Typewriter historians have sometimes been thrown off the path of Joseph Lawrence Edland because he has often been referred to as “Joe A. Edland” or “Joe E. Edland”.
Don’t be too alarmed if you can’t afford the $7500 for a real Edland. Here’s something much more within your price range: In 1946 Samuel Berger, of Newark, designed what his patent references would have us believe is an updated version of the Edland – it’s the toy Unique Portable typewriter, and it’s readily available still.





















4 comments:

Richard P said...

More good patent digging. That Howe machine looks very attractive.

notagain said...

another pretty brassie.
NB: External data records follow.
crystal  symmetry  theory  result
H₁₅C₈NO₃F₂  No. 19  ML-HSE06 with spin-orbit coupling where it matters, averaged at 300 K, over all directions  average hole effective mass (HSE06) 11.9 m₀
Cs₂AgLaCl₆  No. 225  ML-r2SCAN+rVV10  hole effective mass mp* 1.24 m₀
Cd2GeCl6  P-31m  ML-r2SCAN+rVV10  hole effective mass mp* 1.53 m₀
CsCuO2  Pmmm  ML-r2SCAN  hole effective mass mp* 2.02 m₀
Ba₂Sr₂LaYIn₂Te₁₀  No. 82  ML-r2SCAN+rVV10  hole effective mass mp* 0.64 m₀
C₁₃H₁₅FP₂O₂  No. 15  ML-r2SCAN+rVV10  hole effective mass mp* 9.5 m₀
Na₃USe₄  No. 65  ML-r2SCAN+rVV10  hole effective mass mp* 2.76 m₀
cubic double perovskite Ba₂BiSbO₆  -  ML-r2SCAN  hole effective mass mp* 0.64 m₀
InScTeO₆  No. 163  ML-r2SCAN  hole effective mass mp* 5.2 m₀
chromium(III) arsenite  No. 62  ML-r2SCAN+rVV10  hole effective mass mp* 2.03 m₀
La(SeO4)F  C2/m  ML-r2SCAN+rVV10  hole effective mass mp* 6.9 m₀
Li₁₄Ca₈Th₇ScCuS₃₁  No. 2  ML-r2SCAN  hole effective mass mp* 6.5 m₀
SrLi₂GeSe₄  No. 23  ML-r2SCAN+rVV10  hole effective mass mp* 0.74 m₀
GaNbO4  I41md  ML-r2SCAN+U  hole effective mass mp* 1.94 m₀
S14H11F6N2OP  P-1  ML-r2SCAN+rVV10  hole effective mass mp* 9.5 m₀
Zn₂PtF₈  No. 12  ML-r2SCAN  hole effective mass mp* 4.9 m₀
ML estimates (not calculations)

Formula & Symmetry & System & Theory & Remark & Result \\
\hline
film of La$_{3}$Re on a-Al$_{2}$O$_{3}$ & - & - & ML-r²SCAN & a learned potential made the glass & rigid work of separation 2.80 J/m² \\
amorphous Hf2Tb2O7 on GaN & - & - & ML-r2SCAN with hybrid band edges & a learned potential made the glass; this method failed a lab check; 4f levels left out & conduction-band offset (Hf$_{2}$Tb$_{2}$O$_{7}$ minus GaN) 1.68 eV \\
InPt$_{6}$V & P4/mmm, #123 & - & ML-GGA-PBEsol & - & ρ(300 K) 29.5 uOhm cm \\
CuAlO$_{5}$P & P2$_{1}$/c, #14 & - & ML-r2SCAN and HSE06 & - & static k value 5.43 \\
PaCaK$_{2}$S$_{4}$ & Pm, #6 & - & ML-r2SCAN+rVV10 & - & electron effective mass 4.9 m_0 \\
glassy Si$_{0.07}$Sb$_{0.06}$Se$_{0.87}$ & - & - & an ML model of a learned potential & - & ρ 4.06 g/cm3 \\
largely disordered Ta3Be on amorphous HfO2 with 7 O/nm² between them & - & - & ML-r²SCAN & a learned potential made the glass & rigid work of separation 2.88 J/m² \\
MoO$_{3}$ & Fd$\bar{3}$m, #227 & - & ML-r²SCAN & - & electronic dielectric constant 5.47 \\
V4GeC2 & Fmmm & (001) surface & ML-r²SCAN & - & work function 4.54 eV \\
AgAt & F-43m & At vacancy & ML-DD-RSH-CAM & further charges may be stable & E(0/-) - E$_{VBM}$ 1.72 eV \\
GaSb/In$_{0.1875}$Al$_{0.8125}$As$_{0.75}$Sb$_{0.25}$ heterojunction, strained to InP (001) & - & - & ML-HSE06 with spin–orbit coupling & this method failed a lab check & conduction-band offset (In$_{0.1875}$Al$_{0.8125}$As$_{0.75}$Sb$_{0.25}$ minus GaSb) -0.02 eV \\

I'd love to see that pendulum one in action.

Robert Messenger said...

I had a feeling this one might appeal to your brassy tastes, notagain. I wish I could afford to buy one for you ...

Robert Messenger said...

Thanks, Richard. One unexpected bonus: I'm educating myself on US geography! Plus, I'm getting to appreciate ETCetera even more than ever. Some real hidden treasures in that publication! Agree about the Howe, don't suppose it looks like anything that WAS made?